**WORK INSTRUCTION**. Each line in the entries below that holds the string "outermost" must be copied.

━━━━━━━━━━━━━━━━━━━━

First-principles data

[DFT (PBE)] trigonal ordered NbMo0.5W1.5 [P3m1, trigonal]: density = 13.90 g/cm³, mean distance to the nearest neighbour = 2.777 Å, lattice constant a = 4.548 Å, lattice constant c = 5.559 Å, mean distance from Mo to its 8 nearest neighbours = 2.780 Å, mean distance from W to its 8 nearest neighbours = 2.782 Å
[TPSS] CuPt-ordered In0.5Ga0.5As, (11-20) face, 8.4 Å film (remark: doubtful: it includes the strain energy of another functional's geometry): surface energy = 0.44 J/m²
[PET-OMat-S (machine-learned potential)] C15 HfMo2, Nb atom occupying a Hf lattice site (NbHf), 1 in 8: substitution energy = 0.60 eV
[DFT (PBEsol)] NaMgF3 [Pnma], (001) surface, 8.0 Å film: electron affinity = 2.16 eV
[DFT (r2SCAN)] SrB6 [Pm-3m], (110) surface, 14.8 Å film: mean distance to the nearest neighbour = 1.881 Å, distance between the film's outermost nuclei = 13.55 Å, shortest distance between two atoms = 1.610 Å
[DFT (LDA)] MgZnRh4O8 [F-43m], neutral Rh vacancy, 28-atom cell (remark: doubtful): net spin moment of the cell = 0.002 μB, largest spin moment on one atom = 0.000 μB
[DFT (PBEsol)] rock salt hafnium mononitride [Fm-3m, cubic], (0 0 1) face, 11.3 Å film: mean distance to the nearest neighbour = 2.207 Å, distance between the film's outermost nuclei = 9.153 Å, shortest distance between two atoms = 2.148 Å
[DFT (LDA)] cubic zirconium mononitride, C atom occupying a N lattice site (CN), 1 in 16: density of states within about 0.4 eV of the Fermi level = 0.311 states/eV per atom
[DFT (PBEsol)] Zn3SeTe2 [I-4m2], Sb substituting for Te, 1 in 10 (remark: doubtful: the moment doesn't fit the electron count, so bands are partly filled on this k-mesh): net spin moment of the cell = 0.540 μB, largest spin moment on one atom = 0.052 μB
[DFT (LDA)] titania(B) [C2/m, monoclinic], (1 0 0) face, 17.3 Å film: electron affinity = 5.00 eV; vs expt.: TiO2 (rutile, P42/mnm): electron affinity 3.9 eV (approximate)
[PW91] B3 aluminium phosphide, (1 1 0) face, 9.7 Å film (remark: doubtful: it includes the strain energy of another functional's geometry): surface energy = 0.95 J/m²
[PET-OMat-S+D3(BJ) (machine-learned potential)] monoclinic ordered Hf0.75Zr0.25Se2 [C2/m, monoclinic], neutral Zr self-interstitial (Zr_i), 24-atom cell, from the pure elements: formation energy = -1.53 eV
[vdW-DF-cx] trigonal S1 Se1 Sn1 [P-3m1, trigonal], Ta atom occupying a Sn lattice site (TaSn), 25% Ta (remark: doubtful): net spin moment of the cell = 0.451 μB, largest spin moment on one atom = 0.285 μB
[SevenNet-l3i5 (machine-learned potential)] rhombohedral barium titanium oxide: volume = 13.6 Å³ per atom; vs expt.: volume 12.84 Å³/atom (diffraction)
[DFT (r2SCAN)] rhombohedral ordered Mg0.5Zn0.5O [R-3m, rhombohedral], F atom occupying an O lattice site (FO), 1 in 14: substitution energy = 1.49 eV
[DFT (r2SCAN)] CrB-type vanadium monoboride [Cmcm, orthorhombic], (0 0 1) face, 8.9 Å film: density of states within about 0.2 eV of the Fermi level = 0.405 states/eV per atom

━━━━━━━━━━━━━━━━━━━━

**REPLY TO THE TASK**.
[DFT (r2SCAN)] SrB6 [Pm-3m], (110) surface, 14.8 Å film: mean distance to the nearest neighbour = 1.881 Å, distance between the film's outermost nuclei = 13.55 Å, shortest distance between two atoms = 1.610 Å
[DFT (PBEsol)] rock salt hafnium mononitride [Fm-3m, cubic], (0 0 1) face, 11.3 Å film: mean distance to the nearest neighbour = 2.207 Å, distance between the film's outermost nuclei = 9.153 Å, shortest distance between two atoms = 2.148 Å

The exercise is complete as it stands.